Check out this White House briefing from September 29, 2003.
In it, we see that McClellan said two years ago that Bush "knows" that Karl Rove wasn't involved in the leak. That means that Bush either relied on McClellan's public statements that Rove had told McClellan he wasn't involved, and Rove lied, or that Bush talked to Rove and Rove lied to the president as well, or that Bush knew the truth and permitted his staff to lie. In the best case scenario for Bush, Rove lied to White House staff about the scandal and let them go public with that lie. How does the president tolerate this?
And more importantly, are we to believe that since that time the president never called Karl into his office to find out WHY Karl lied to McClellan and why Karl let McClellan say publicly that "the president knows Karl Rove wasn't involved"? Think about that. Rove's lie made the White House issue a statement that the president himself "knows" Rove wasn't involved. How and why does President Bush tolerate someone who did that, now that we know the truth from Rove's own lawyer, that Rove was the leaker?

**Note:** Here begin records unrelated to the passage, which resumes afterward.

Properties predicted by machine learning for known or invented materials (not first-principles results).

Formula	Symmetry	Method	Result
orthorhombic Ba₂ScAlS₅	Cmc2₁, No. 36	ML-DFT (r2SCAN)	electronic contribution to the dielectric constant from r2SCAN 5.06
Sr3CaTa2O9	Pmma	ML-hybrid DFT (HSE06)	high-frequency relative permittivity 3.70
rhombohedral YBi₃Mn₄O₁₄	R32, No. 155	ML-hybrid DFT (HSE06)	high-frequency relative permittivity 7.62
monoclinic KGaTi₂O₆	P2₁/c, No. 14	ML-DFT (r2SCAN)	high-frequency relative permittivity 3.73
rhombohedral B₂Mo₃Se₈S₄	R3, No. 146	ML-hybrid DFT (HSE06)	high-frequency relative permittivity 7.55
Cs2InSb2	Cmcm	ML-HSE06, on the structure from r2SCAN+rVV10	electronic contribution to the relative permittivity at the HSE06 level 7.38
tetragonal Sr₂TaCrO₆	I4/m, No. 87	ML-r2SCAN+U and HSE06	high-frequency relative permittivity 4.38
Hf6SnO13	P-1	ML-hybrid DFT (HSE06)	high-frequency relative permittivity 4.50
orthorhombic KInTe₂Br₅	Pnna, No. 52	ML-DFT (r2SCAN)	high-frequency relative permittivity 4.49
Mg2CdTeS2	Cmc21	ML-DFT (r2SCAN)	electronic contribution to the dielectric constant from r2SCAN 4.79
Li2InGaTe4	I-4	ML-DFT (r2SCAN)	electronic contribution to the dielectric constant from r2SCAN 6.44
rhombohedral ordered NaIn₀.₇₅Al₀.₂₅S₂	R3̄m, No. 166	ML-r2SCANh	high-frequency relative permittivity 5.16
monoclinic ordered CuScTe₀.₅Se₁.₅	C2, No. 5	ML-hybrid DFT (HSE06)	high-frequency relative permittivity 7.59
kesterite Ag₂CdSnSe₄	-	ML-HSEsol	high-frequency relative permittivity 7.60
triclinic CuSeO₄·H₂O	P1̄, No. 2	ML-hybrid DFT (HSE06)	high-frequency relative permittivity 2.96
monoclinic K₆UV₃Ag₃Br₂₄	P2₁/c, No. 14	ML-r2SCAN+U and HSE06	high-frequency relative permittivity 3.83
monoclinic Cu(OH)Br	P2₁/c, No. 14	ML-hybrid DFT (HSE06)	high-frequency relative permittivity 3.94
rhombohedral Sr₂ZrGeO₆	R3̄, No. 148	ML-DFT (r2SCAN)	high-frequency relative permittivity 4.09
tetragonal Ca₃GeSe₅	I4cm, No. 108	ML-hybrid DFT (HSE06)	high-frequency relative permittivity 5.95
trigonal CsCrSe₂	P3̄m1, No. 164	ML-r2SCAN and PBEsol+U	high-frequency relative permittivity 8.6
trigonal LaAlAgBr₇	P3̄, No. 147	ML-DFT (r2SCAN)	electronic contribution to the dielectric constant from r2SCAN 3.50
SrCaN12	P21/m	ML-hybrid DFT (HSE06)	high-frequency relative permittivity 2.92
monoclinic Be₃Si₄C₃NF₇	P2, No. 3	ML-DFT (r2SCAN)	electronic contribution to the dielectric constant from r2SCAN 3.02
monoclinic CaCuGe₂O₆	C2/c, No. 15	ML-HSE06, on the structure from r2SCAN+U	high-frequency relative permittivity 3.38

Apparently lying to top aides of the president and tricking those aides into publicly making a fool of the president, and a liar of him as well, is no big deal to George Bush.
Q So the President of the United States doesn't know whether or not this classified information was divulged, and he is only getting his information by reading the media?
MR. McCLELLAN: I'm sorry?
Q He does not know whether or not the classified information was divulged here, and he's only getting his information from the media?
MR. McCLELLAN: No, we don't know -- we don't have any information that's been brought to our attention beyond what we've seen in the media reports. I've made that clear.
Q All right. Let me just follow up. You said this morning, "The President knows" that Karl Rove wasn't involved. How does he know that?
MR. McCLELLAN: Well, I've made it very clear that it was a ridiculous suggestion in the first place. I saw some comments this morning from the person who made that suggestion, backing away from that. And I said it is simply not true. So, I mean, it's public knowledge. I've said that it's not true. And I have spoken with Karl Rove --
Q But how does --
MR. McCLELLAN: I'm not going to get into conversations that the President has with advisors or staff or anything of that nature; that's not my practice.
Q But the President has a factual basis for knowing that Karl Rove --
MR. McCLELLAN: I said it publicly. I said that --
Q But I'm not asking what you said, I'm asking if the President has a factual basis for saying -- for your statement that he knows Karl Rove --
MR. McCLELLAN: He's aware of what I've said, that there is simply no truth to that suggestion. And I have spoken with Karl about it.